U.S. District Judge Chad Kenney of the Eastern District of Pennsylvania ruled for Philadelphia lawyer Zachary Greenberg, who had argued that the ethics rule would chill his speech as a lawyer for a foundation defending the free speech rights of students.
Law360, Bloomberg Law and the Volokh Conspiracy (here and here) have coverage of Kenney’s Dec. 7 opinion, which was filed Dec. 8; a press release is here.
Greenberg had said he mentions slurs, epithets and demeaning nicknames in presentations about the constitutional rights of people who do and say offensive things. He speaks at events in connection with his work for the Foundation for Individual Rights in Education and his membership with the First Amendment Lawyers Association.
Kenney said Greenberg had standing to sue, and the ethics rule was likely unconstitutional because it discriminated based on viewpoint. Kenney, an appointee of President Donald Trump, issued a preliminary injunction blocking the rule.

» Exercise:
Use the text on the ethics rule ruling to answer these questions.
(a) In which city is Zachary Greenberg a lawyer?
(b) On what date was Kenney's Dec. 7 opinion filed?
(c) Which president appointed Kenney?

» Information:
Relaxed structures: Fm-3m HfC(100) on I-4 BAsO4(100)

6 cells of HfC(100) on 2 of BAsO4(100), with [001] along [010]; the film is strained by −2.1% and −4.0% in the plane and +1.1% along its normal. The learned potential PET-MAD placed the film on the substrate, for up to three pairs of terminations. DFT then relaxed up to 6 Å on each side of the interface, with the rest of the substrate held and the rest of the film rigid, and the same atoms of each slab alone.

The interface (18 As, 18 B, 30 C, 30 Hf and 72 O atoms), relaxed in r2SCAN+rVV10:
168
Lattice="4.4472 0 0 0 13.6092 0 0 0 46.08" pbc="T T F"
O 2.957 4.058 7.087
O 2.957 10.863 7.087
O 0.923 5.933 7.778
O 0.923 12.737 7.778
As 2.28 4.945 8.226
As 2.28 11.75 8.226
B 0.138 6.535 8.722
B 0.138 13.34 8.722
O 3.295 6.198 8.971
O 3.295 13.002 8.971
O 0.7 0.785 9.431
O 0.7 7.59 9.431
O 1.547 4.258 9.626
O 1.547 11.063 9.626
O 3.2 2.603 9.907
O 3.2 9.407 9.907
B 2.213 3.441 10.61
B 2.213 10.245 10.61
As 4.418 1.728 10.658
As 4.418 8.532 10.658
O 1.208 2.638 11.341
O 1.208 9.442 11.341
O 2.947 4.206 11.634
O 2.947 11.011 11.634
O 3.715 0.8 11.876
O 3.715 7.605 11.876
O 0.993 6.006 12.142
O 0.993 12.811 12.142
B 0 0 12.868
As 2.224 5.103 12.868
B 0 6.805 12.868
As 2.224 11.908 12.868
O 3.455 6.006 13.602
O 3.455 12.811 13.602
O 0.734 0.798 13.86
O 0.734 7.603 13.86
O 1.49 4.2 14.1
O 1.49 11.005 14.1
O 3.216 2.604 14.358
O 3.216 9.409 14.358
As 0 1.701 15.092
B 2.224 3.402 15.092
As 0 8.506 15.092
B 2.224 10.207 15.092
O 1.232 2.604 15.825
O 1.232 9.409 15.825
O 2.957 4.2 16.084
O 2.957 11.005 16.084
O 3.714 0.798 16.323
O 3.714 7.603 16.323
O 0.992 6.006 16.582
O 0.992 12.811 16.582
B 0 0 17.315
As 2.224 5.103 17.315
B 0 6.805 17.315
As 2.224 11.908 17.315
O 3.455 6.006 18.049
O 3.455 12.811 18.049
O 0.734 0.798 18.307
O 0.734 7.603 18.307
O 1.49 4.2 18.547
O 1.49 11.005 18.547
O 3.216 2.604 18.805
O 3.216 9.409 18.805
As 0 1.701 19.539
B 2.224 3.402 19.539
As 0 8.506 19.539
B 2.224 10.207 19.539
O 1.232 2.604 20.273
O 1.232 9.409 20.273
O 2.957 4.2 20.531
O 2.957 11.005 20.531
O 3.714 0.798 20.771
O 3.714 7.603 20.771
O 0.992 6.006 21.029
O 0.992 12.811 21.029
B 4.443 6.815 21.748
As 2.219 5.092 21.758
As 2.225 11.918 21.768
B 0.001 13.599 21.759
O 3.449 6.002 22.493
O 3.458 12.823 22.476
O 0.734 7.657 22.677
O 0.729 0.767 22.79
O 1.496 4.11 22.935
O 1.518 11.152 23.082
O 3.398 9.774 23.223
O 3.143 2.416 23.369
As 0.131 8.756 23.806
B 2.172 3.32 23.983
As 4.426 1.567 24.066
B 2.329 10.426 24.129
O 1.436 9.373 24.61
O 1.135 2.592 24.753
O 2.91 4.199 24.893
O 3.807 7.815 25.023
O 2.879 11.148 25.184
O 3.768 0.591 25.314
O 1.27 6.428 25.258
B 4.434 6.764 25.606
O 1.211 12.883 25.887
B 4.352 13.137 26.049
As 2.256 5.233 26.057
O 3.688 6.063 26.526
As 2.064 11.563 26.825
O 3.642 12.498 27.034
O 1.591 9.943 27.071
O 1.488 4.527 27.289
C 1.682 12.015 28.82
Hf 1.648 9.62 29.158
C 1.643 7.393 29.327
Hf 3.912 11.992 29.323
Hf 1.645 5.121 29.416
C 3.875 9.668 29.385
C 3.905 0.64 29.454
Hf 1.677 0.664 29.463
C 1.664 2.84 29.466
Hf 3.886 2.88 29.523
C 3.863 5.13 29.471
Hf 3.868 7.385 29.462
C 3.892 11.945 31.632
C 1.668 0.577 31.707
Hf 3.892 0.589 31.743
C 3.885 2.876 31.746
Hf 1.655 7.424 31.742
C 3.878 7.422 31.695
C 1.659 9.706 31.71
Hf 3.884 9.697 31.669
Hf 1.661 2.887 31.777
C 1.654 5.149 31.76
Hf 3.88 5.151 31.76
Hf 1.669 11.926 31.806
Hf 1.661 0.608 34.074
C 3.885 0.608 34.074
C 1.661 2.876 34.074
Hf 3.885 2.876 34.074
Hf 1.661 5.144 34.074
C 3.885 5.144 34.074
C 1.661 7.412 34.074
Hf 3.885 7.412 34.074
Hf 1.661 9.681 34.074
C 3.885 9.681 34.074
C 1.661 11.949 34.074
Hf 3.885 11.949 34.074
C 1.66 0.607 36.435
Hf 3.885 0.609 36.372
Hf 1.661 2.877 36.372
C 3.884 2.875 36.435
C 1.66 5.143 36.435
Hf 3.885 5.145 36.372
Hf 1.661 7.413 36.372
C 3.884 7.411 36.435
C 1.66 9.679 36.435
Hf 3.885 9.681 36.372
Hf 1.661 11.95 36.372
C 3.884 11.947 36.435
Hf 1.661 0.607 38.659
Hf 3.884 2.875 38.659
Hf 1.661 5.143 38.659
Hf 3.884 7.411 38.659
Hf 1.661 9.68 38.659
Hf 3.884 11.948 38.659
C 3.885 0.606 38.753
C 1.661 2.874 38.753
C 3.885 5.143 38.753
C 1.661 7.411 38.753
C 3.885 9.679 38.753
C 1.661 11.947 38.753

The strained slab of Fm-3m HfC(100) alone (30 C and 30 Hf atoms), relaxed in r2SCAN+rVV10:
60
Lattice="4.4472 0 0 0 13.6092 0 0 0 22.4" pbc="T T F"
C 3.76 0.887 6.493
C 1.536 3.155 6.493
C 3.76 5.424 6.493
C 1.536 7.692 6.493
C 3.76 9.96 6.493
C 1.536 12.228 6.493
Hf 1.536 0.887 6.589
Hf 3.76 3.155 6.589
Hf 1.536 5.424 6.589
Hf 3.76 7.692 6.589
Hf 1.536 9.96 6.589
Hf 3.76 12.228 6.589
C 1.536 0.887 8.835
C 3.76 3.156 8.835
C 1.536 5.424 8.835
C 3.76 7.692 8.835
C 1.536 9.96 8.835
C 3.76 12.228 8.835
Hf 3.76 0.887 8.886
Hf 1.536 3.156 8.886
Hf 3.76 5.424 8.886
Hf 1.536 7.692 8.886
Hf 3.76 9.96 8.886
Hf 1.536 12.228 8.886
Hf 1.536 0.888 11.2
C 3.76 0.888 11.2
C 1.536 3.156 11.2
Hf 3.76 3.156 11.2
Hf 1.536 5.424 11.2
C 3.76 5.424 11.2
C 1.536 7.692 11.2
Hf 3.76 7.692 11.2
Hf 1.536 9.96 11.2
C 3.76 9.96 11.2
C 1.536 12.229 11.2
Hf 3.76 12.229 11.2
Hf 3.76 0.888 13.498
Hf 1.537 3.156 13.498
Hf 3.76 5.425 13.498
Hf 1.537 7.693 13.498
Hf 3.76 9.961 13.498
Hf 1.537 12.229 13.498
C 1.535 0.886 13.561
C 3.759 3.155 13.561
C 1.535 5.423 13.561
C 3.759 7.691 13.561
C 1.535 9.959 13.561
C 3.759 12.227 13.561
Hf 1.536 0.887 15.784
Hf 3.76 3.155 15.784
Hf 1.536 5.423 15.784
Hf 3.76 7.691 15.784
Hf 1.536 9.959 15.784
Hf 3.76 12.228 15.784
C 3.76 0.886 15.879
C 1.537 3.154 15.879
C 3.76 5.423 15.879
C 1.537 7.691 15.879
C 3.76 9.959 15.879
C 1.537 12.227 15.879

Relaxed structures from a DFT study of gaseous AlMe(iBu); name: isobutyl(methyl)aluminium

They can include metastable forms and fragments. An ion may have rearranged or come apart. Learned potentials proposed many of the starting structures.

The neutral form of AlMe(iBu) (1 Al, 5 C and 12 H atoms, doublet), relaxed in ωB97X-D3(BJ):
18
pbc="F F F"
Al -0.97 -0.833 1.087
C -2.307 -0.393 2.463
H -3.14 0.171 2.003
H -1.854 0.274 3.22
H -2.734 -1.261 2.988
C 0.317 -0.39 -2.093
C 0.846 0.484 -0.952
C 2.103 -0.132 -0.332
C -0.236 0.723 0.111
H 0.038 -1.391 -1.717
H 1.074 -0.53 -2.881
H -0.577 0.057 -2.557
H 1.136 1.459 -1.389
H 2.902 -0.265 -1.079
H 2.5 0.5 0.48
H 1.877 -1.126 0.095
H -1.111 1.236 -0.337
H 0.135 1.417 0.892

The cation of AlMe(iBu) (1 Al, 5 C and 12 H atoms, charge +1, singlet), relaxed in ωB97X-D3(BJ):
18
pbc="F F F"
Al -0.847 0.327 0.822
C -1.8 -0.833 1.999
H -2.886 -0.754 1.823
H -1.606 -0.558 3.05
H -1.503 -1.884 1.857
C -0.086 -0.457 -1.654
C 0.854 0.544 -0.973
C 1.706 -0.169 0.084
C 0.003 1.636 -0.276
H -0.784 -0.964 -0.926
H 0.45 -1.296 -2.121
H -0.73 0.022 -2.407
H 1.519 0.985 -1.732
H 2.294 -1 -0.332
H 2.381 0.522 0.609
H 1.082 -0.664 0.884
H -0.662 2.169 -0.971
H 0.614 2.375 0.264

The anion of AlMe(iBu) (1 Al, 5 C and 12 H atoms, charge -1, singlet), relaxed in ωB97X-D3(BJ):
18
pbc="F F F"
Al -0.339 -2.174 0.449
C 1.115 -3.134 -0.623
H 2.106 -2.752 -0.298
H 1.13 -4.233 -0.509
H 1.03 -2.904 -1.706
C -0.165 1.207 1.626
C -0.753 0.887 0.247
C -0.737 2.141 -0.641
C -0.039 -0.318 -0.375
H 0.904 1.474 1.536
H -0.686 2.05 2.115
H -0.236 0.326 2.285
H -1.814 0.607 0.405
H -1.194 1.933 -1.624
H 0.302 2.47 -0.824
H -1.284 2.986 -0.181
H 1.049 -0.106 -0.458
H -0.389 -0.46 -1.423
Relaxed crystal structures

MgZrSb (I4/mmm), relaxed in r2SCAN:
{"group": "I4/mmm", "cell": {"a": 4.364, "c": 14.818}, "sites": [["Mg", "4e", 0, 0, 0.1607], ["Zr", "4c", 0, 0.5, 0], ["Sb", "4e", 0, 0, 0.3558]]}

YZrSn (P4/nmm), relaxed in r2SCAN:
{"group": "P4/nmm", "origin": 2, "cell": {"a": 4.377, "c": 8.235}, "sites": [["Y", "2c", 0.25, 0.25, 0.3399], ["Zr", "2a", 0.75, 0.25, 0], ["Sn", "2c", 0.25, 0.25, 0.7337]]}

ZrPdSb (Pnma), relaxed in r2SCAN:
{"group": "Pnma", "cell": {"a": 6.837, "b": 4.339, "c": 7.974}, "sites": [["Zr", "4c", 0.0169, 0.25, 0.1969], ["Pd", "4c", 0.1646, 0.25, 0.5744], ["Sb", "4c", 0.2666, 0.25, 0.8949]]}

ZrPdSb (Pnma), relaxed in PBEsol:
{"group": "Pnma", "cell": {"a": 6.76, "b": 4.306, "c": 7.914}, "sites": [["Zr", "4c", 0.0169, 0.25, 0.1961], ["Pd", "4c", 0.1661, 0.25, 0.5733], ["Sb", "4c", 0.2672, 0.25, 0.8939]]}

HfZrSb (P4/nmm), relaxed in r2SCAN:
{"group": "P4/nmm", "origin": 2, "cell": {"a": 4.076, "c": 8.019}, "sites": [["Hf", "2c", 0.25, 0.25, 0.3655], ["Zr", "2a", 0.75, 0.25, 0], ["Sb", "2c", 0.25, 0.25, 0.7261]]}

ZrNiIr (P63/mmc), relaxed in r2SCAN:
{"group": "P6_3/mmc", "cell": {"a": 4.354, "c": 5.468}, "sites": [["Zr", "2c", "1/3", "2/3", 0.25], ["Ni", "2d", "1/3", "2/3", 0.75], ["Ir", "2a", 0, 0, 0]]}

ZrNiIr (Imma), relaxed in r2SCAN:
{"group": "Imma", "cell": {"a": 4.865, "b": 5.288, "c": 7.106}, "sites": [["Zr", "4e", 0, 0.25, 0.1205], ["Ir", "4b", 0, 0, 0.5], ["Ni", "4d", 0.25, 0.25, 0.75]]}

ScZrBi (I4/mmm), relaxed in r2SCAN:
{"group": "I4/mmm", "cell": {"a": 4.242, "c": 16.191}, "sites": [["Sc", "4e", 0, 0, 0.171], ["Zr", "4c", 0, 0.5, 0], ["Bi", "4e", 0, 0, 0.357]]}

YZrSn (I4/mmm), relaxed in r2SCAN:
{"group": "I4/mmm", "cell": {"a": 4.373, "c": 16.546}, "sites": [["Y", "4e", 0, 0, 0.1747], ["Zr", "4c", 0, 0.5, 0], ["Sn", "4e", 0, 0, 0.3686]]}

» Solution:
(a) Greenberg is a lawyer in Philadelphia.
(b) The opinion was filed on Dec. 8.
(c) Kenney was appointed by President Donald Trump.